Main findings of this research include:
- Within the U.S., spun-off entities generated long-term outperformance after the spinoff. In the one-year (three-year) period following the closing date, spun-off entities outperformed their industry peers by a cumulative 8.39% (22.08%) on average, despite underperforming by more than 2% in the initial 30 days.
- In the U.S., parent companies outperformed their industry peers between the announcement date and closing date. The average daily excess return was five basis points, significant at the five percent level. Over the three-year period following the closing date, only parents that divested subsidiaries in a different industry showed outperformance.
- Outside the U.S, spun-off entities and their parents demonstrated similar return patterns as those in the U.S.

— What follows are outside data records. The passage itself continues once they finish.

First-principles data

RPBE predicts that the Ni3Sn(10-10) surface (P6_3/mmc) has an O adsorption energy (RPBE) of 0.81 eV, a ΔE_OH* (RPBE) of 0.32 eV and a relative adsorption energy E_ad(O) − E_ad(OH) at the RPBE level of 0.50 eV.
RPBE predicts that the (001) surface of TaPd10Cu4 (I4/m) has an O adsorption energy (RPBE) of 1.10 eV, a ΔE_OH* (RPBE) of 0.69 eV and a relative adsorption energy E_ad(O) − E_ad(OH) at the RPBE level of 0.41 eV.
RPBE gives the TaPt8Cu3(001) surface (C2/m) (slab: large) an O adsorption energy (RPBE) of 1.75 eV, a ΔE_OH* (RPBE) of 0.84 eV and a relative adsorption energy E_ad(O) − E_ad(OH) at the RPBE level of 0.90 eV.
RPBE predicts that the PrNiAs2(001) surface (P4/nmm) has an O adsorption energy (RPBE) of 0.46 eV.
RPBE gives the (11-20) surface of Cu31Zn6Ga14 (R3m) (remark: relaxed again to a volume 8% larger than its try's) an O adsorption energy (RPBE) of 0.35 eV, a ΔE_CO* (RPBE) of -0.73 eV and a relative adsorption energy E_ad(O) − E_ad(CO) at the RPBE level of 1.08 eV.
RPBE predicts that the Cu2Ga(11-20) surface (R3m) (remark: relaxed again to a volume 9% larger than its try's) has an O adsorption energy (RPBE) of 0.23 eV, a ΔE_CO* (RPBE) of -0.86 eV and a relative adsorption energy E_ad(O) − E_ad(CO) at the RPBE level of 1.09 eV.
RPBE gives the Au4Ge3P5(100) surface (P1) (slab: large) an O adsorption energy (RPBE) of 0.16 eV, a ΔE_CH3* (RPBE) of 0.07 eV and a relative adsorption energy E_ad(O) − E_ad(CH3) at the RPBE level of 0.08 eV.
RPBE predicts that the ordered HgGe0.5Si0.5As2(110) surface (I-4) (remark: relaxed again to a volume 9% larger than its try's) has an O adsorption energy (RPBE) of -0.03 eV, a ΔE_CO* (RPBE) of -0.13 eV and a relative adsorption energy E_ad(O) − E_ad(CO) at the RPBE level of 0.10 eV.
RPBE predicts that the (001) surface of LiPd4GeSi (P4/mmm) has an O adsorption energy (RPBE) of 0.06 eV, a ΔE_CO* (RPBE) of -0.61 eV and a relative adsorption energy E_ad(O) − E_ad(CO) at the RPBE level of 0.67 eV.
RPBE gives the CsTa6Si6N15F(0001) surface (P-6) (slab: large) (remark: relaxed again to a c axis 15% longer than its try's) an O adsorption energy (RPBE) of 3.19 eV.
RPBE gives the Co3Pt(001) surface (P2/m) (slab: large) an O adsorption energy (RPBE) of 1.01 eV.
RPBE gives the PbRh4O8(0001) surface (R-3m) an O adsorption energy (RPBE) of 2.99 eV, a Cl adsorption energy (RPBE) of -0.26 eV and a ΔE_O* − ΔE_Cl* (RPBE) of 3.25 eV.
RPBE gives the (010) surface of Mn4AlB5 (Cmcm) an O adsorption energy (RPBE) of -1.00 eV.
RPBE gives the (001) surface of Pt5SnP (P4/mmm) an O adsorption energy (RPBE) of 0.29 eV, a ΔE_OH* (RPBE) of -0.37 eV and a relative adsorption energy E_ad(O) − E_ad(OH) at the RPBE level of 0.66 eV.
RPBE predicts that the Ti4V2Ga2Ge4C3(001) surface (C2/c) has an O adsorption energy (RPBE) of 0.41 eV.
RPBE gives the Ti4SiN3(10-10) surface (P6_3/mmc) an O adsorption energy (RPBE) of -1.35 eV.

First-principles data

amorphous In-Ga-Zn oxide (In:Ga:Zn = 2:3:1), O atom (bonded to 3 In and 1 Zn at 2.13 to 2.22 Å), defect-free, quenched sample 1 by LAK on r2SCAN geometries (remark: such values missed their lab check; a learned potential made the glass) => ¹⁷O quadrupole coupling constant (C_Q) 2.32 MHz
As substituting for Si at the coincidence interface of B20 CoSi(001) with Ti-terminated TiN(111), substituting for Si 1.1 Å from the interface plane, one solute atom per 1.15 nm², matched at 6:15 surface cells, rotated by 0°, TiN strained by 1.5% and -2.4% by r2SCAN (remark: not checked against measurements; an idealized interface, with no sites tried inside the TiN; the host has moments that may be an artifact; the interface was relaxed in a higher electronic state) => segregation energy relative to a substitutional site in bulk CoSi (negative = favorable segregation) -0.80 eV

First-principles data

chalcopyrite AgGaS2 (I-42d, #122), -1.5% strain applied along the [001] axis | PBEsol | cell volume per atom 20.9 Å³ per atom; vs lab value: unstrained AgGaS2 (I-42d): volume = 21.30 Å³/atom (diffraction)
CdHgSTe (R3m), -2.4% biaxial strain in the (10-10) plane | MACE-MPA-0 (machine-learned potential) | cell volume per atom 30.9 Å³ per atom
ordered TlI0.5Cl0.5 (Pm, #6) | r2SCAN+rVV10 | cell volume per atom 34.5 Å³ per atom
LaIrCoO6 (P312, #149) | r2SCAN | cell volume per atom 12.7 Å³ per atom
Tl3H2Cl (Immm), at 1.5 GPa | PBEsol | cell volume per atom 19.9 Å³ per atom
Si2CGe (Pmn21, #31), +1.2% strain applied along the [010] axis | HSE06 | cell volume per atom 14.8 Å³ per atom
L10 VPt, +2% strain applied along the [001] axis | r2SCAN | cell volume per atom 14.2 Å³ per atom; vs lab value: unstrained VPt (P4/mmm): volume = 14.08 Å³/atom (diffraction)
SrMg2Sb2O8 (R-3) | PBEsol+D3(BJ) | cell volume per atom 12.8 Å³ per atom
SrCo2Ge2 (Fmmm, #69) | HSE06 | cell volume per atom 17.2 Å³ per atom
B4 MgSe, +0.75% isotropic strain within the (11-20) plane | BEEF-vdW | cell volume per atom 27.4 Å³ per atom
Sr2CdCl6 (P-31m), at 1.5 GPa | rev-vdW-DF2 | cell volume per atom 27.5 Å³ per atom
ordered HfPtZn0.5Hg0.5 (C2/m, #12), +1.6% isotropic strain within the (001) plane | r2SCAN+SOC | cell volume per atom 18.1 Å³ per atom
BaAg2SiS4 (I-42m) | r2SCAN+D3(BJ) | cell volume per atom 22.5 Å³ per atom
ordered In0.75Ga0.25Te0.5S0.5 (Cm, #8) | HSE06+D3(BJ) | cell volume per atom 28.9 Å³ per atom
LaSi3 (Pmmn, #59) | PBEsol | cell volume per atom 19.0 Å³ per atom
Li2Cd2BrCl5 (P1) | r2SCAN | cell volume per atom 22.4 Å³ per atom
TiAs2O6Cl2 (P-3) | HSE06+D3 | cell volume per atom 20.0 Å³ per atom
Sb4S5 (P21, #4), under an applied pressure of 2 GPa | MACE-MPA-0+D3(BJ) (machine-learned potential) (remark: doubtful: it relaxed to a cell whose proportions differ from the given one's by over 8%) | cell volume per atom 24.3 Å³ per atom
ordered YHf0.5Ti0.5NO2 (C2, #5) | MACE-MPA-0 (machine-learned potential) | cell volume per atom 12.6 Å³ per atom
W2GeP (Cmm2, #35) | OFR2 | cell volume per atom 14.5 Å³ per atom
SiO2 (I-42d, #122) | r2SCAN | cell volume per atom 14.9 Å³ per atom; vs lab value: SiO2 (P3121): volume = 12.62 Å³/atom (diffraction)
CdGa3 (P4/mmm, #123) | LDA | cell volume per atom 18.1 Å³ per atom
SnPbCl2I2 (P-1, #2) | rVV10 (remark: doubtful: it relaxed to a cell whose proportions differ from the given one's by over 8%) | cell volume per atom 35.5 Å³ per atom
VW (P4/nmm) | MACE-MPA-0 (machine-learned potential) | cell volume per atom 14.9 Å³ per atom
NbRuP (F-43m, #216) | LDA | cell volume per atom 15.8 Å³ per atom
Ba2MgInZn2Ga4 (C222, #21), -0.5% isotropic strain within the (001) plane | PBEsol | cell volume per atom 22.8 Å³ per atom
Mn2CoGa (F-43m, #216), +3.6% isotropic strain within the (001) plane | LDA (remark: doubtful) | cell volume per atom 11.2 Å³ per atom
Sr4Sb2O (I4mm), -2% uniaxial strain along [001] | PBEsol | cell volume per atom 29.4 Å³ per atom
TaVGe (P4/nmm, #129) | LDA | cell volume per atom 14.7 Å³ per atom
K2TlCl3 (Immm, #71), +1% isotropic strain within the (100) plane | HSE06 | cell volume per atom 33.2 Å³ per atom
ordered Al0.75Ga0.25P0.5As0.5 (Amm2, #38) | PET-OMAD-S (machine-learned potential) | cell volume per atom 21.6 Å³ per atom
MgSc2In (Pmmm, #47) | PBEsol | cell volume per atom 22.0 Å³ per atom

- Carve-outs are difficult to profit from, unless the investor participates in the initial stock offering. On average, the first day price jump over the offering price was 21.48% (62.22%) above industry mean in the U.S. (outside the U.S.). Long-term excess returns of carve-outs were not statistically significant.
- A strategy of buying U.S. companies that were spun off in the past three years outperformed the market by 0.48% per month between 1998 and 2016.